Common retrieval strategies include:

Fetch recent items from channels the user is subscribed to (rule-based, no ML required).
Retrieve items similar to what the user has watched (item-to-item similarity; often easiest because it does not require a user representation).
Retrieve items that similar users watched (collaborative filtering).

The last two approaches often rely on embeddings for users and/or items. A trained model plus a vector index (ANN search) is a common implementation.

2. Two-tower retrieval and why you still need a re-ranker (cross-encoder)

A popular ML architecture for candidate generation is the two-tower model (a.k.a. dual encoder):

A user tower encodes user context (history, profile, session signals) into a user embedding.
An item tower encodes item features into an item embedding.
At serving time, you score candidates with a simple similarity function (e.g., dot product or cosine similarity) and use ANN search to retrieve the top-K items.

Two-tower retrieval is powerful because it is fast: item embeddings can be precomputed and indexed, and user embeddings can be computed online.

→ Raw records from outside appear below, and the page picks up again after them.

Relaxed structures: PtNiAl2

Films of PtNiAl2 with (100) faces were cut to different thicknesses. Each has the bulk's composition, and bare surfaces. Indices refer to the conventional cell of the ordered crystal (Pmn21). The in-plane lattice was held at the bulk's, and all atoms relaxed.

The (100) surface of PtNiAl2 (Pmn21), 4.1 Å film, relaxed in PBE (GPAW):
8
Lattice="5.2177 0 0 0 5.2128 0 0 0 15.0709" pbc="T T F"
Pt 3.524 0.745 6.469
Al 3.117 3.263 6.51
Ni 0.909 1.816 6.576
Al 0.571 4.602 6.556
Al 4.646 1.995 8.515
Ni 4.309 4.423 8.495
Al 2.1 0.657 8.561
Pt 1.694 3.351 8.602

The (100) surface of PtNiAl2 (Pmn21), 6.2 Å film, relaxed in PBE (GPAW):
12
Lattice="5.2177 0 0 0 5.2128 0 0 0 17.1418" pbc="T T F"
Pt 3.572 0.742 6.54
Al 3.165 3.233 6.516
Al 0.581 4.658 6.512
Ni 0.973 1.844 6.579
Al 2.107 0.773 8.571
Al 4.736 1.828 8.571
Pt 1.578 3.498 8.571
Ni 4.211 4.224 8.571
Pt 3.572 0.742 10.602
Ni 0.973 1.844 10.563
Al 3.165 3.233 10.626
Al 0.581 4.658 10.629

The (100) surface of PtNiAl2 (Pmn21), 8.3 Å film, relaxed in PBE (GPAW):
16
Lattice="5.2177 0 0 0 5.2128 0 0 0 19.2128" pbc="T T F"
Pt 3.553 0.727 6.517
Al 3.146 3.243 6.507
Al 0.576 4.65 6.513
Ni 0.966 1.865 6.561
Al 4.714 1.881 8.531
Al 2.093 0.734 8.57
Pt 1.561 3.452 8.618
Ni 4.197 4.298 8.589
Pt 3.657 0.846 10.595
Ni 1.021 1.692 10.624
Al 3.125 3.341 10.643
Al 0.504 4.488 10.682
Al 2.072 0.637 12.706
Al 4.642 2.044 12.7
Pt 1.665 3.334 12.696
Ni 4.252 4.471 12.652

However, you often still need a re-ranker because two-tower scoring has inherent limitations:

Limited interaction modeling: the score is typically a dot product between embeddings. This is efficient, but it cannot model fine-grained interactions between the user and item the way a heavier model can.
Information bottleneck: the user and item towers compress many features into fixed-size vectors. Some subtle signals are lost.
Approximate search trade-offs: ANN retrieval is approximate. It is optimized for speed, not perfect ordering.

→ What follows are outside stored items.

Relaxed structures: Sn4PtS10

In Sn4PtS10, every Sn atom was replaced by Ti or W. Each began in the structure of Sn4PtS10, and the atoms and the lattice relaxed within its symmetry.

Sn4PtS10 (C2/m), relaxed in r2SCAN+rVV10 (VASP):
{"group": "C2/m", "cell": {"a": 31.413, "b": 3.64, "c": 5.853, "beta": 90.42}, "sites": [["Pt", "2b", 0, 0.5, 0], ["S", "4i", 0.0287, 0, 0.7805], ["S", "4i", 0.0619, 0.5, 0.241], ["S", "4i", 0.1315, 0.5, 0.7491], ["S", "4i", 0.1661, 0, 0.2507], ["S", "4i", 0.2332, 0, 0.7496], ["Sn", "4i", 0.0987, 0, 0.0047], ["Sn", "4i", 0.1993, 0.5, 0.997]]}

Sn4PtS10 (C2/m), relaxed in rev-vdW-DF2 (VASP):
{"group": "C2/m", "cell": {"a": 31.645, "b": 3.665, "c": 5.746, "beta": 90.47}, "sites": [["Pt", "2b", 0, 0.5, 0], ["S", "4i", 0.0285, 0, 0.776], ["S", "4i", 0.0615, 0.5, 0.2485], ["S", "4i", 0.1313, 0.5, 0.7421], ["S", "4i", 0.1662, 0, 0.2585], ["S", "4i", 0.2332, 0, 0.742], ["Sn", "4i", 0.0987, 0, 0.006], ["Sn", "4i", 0.1993, 0.5, 0.9967]]}

Ti4PtS10 (C2/m), relaxed in rev-vdW-DF2 (VASP):
{"group": "C2/m", "cell": {"a": 29.024, "b": 3.437, "c": 5.664, "beta": 90.64}, "sites": [["Pt", "2b", 0, 0.5, 0], ["S", "4i", 0.0332, 0, 0.244], ["S", "4i", 0.0646, 0.5, 0.7306], ["S", "4i", 0.1314, 0.5, 0.237], ["S", "4i", 0.1665, 0, 0.7417], ["S", "4i", 0.2325, 0, 0.2475], ["Ti", "4i", 0.0981, 0, 0.9825], ["Ti", "4i", 0.1994, 0.5, 0.9956]]}

W4PtS10 (C2/m), relaxed in rev-vdW-DF2 (VASP):
{"group": "C2/m", "cell": {"a": 29.104, "b": 3.283, "c": 5.863, "beta": 90.65}, "sites": [["Pt", "2b", 0, 0.5, 0], ["S", "4i", 0.0369, 0, 0.7711], ["S", "4i", 0.0702, 0.5, 0.2159], ["S", "4i", 0.133, 0.5, 0.7046], ["S", "4i", 0.1705, 0, 0.2849], ["S", "4i", 0.2337, 0, 0.7754], ["W", "4i", 0.113, 0, 0.9836], ["W", "4i", 0.1909, 0.5, 0.0056]]}

Ti4PtS10 (C2/m), held on the lattice of Sn4PtS10, relaxed in r2SCAN+rVV10 (VASP):
{"group": "C2/m", "cell": {"a": 31.409, "b": 3.641, "c": 5.854, "beta": 90.43}, "sites": [["Pt", "2b", 0, 0.5, 0], ["S", "4i", 0.0323, 0, 0.79], ["S", "4i", 0.0659, 0.5, 0.2202], ["S", "4i", 0.1331, 0.5, 0.7715], ["S", "4i", 0.1674, 0, 0.2273], ["S", "4i", 0.233, 0, 0.7753], ["Ti", "4i", 0.1018, 0, 0.0098], ["Ti", "4i", 0.1991, 0.5, 0.9869]]}

Ti4PtS10 (C2/m), held on the lattice of Sn4PtS10, relaxed in rev-vdW-DF2 (VASP):
{"group": "C2/m", "cell": {"a": 31.641, "b": 3.667, "c": 5.745, "beta": 90.47}, "sites": [["Pt", "2b", 0, 0.5, 0], ["S", "4i", 0.0328, 0, 0.7878], ["S", "4i", 0.066, 0.5, 0.2233], ["S", "4i", 0.1328, 0.5, 0.7661], ["S", "4i", 0.1674, 0, 0.2303], ["S", "4i", 0.2328, 0, 0.7731], ["Ti", "4i", 0.1025, 0, 0.0157], ["Ti", "4i", 0.1982, 0.5, 0.977]]}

This is where a cross-encoder re-ranker is useful:

A cross-encoder takes the pair (user context, candidate item) together and computes a score with full attention/interactions (e.g., BERT-style or a feature-interaction network).
It is much more accurate, but too expensive to run over the whole catalog.
Therefore, you run it only on a small candidate set (e.g., top 200–2,000 from retrieval) to produce a better final ordering.

In short:

Two-tower models are excellent for fast retrieval. Cross-encoders are excellent for accurate ranking on a small set.

3. Ranking

After retrieval, scoring becomes feasible because the candidate set is small. It can be tempting to use the retrieval similarity as the final score, but that is usually not ideal:

Multiple candidate generators often run in parallel (subscriptions, similarity, collaborative filtering, etc.). Their raw scores are not directly comparable.
Retrieval is optimized for speed and recall, so it typically sacrifices accuracy.
In ranking, you may optimize for objectives beyond similarity (e.g., clicks, watch time, retention, revenue), and you can incorporate richer context.

4. Re-ranking

After ranking, you can apply business logic and additional constraints to produce the final recommendation list.

Common considerations include:

Freshness: run parts of the pipeline more frequently; incrementally index new items; or boost recent items.
Diversity: combine candidates from multiple categories/strategies and sample/allocate slots to avoid repetition.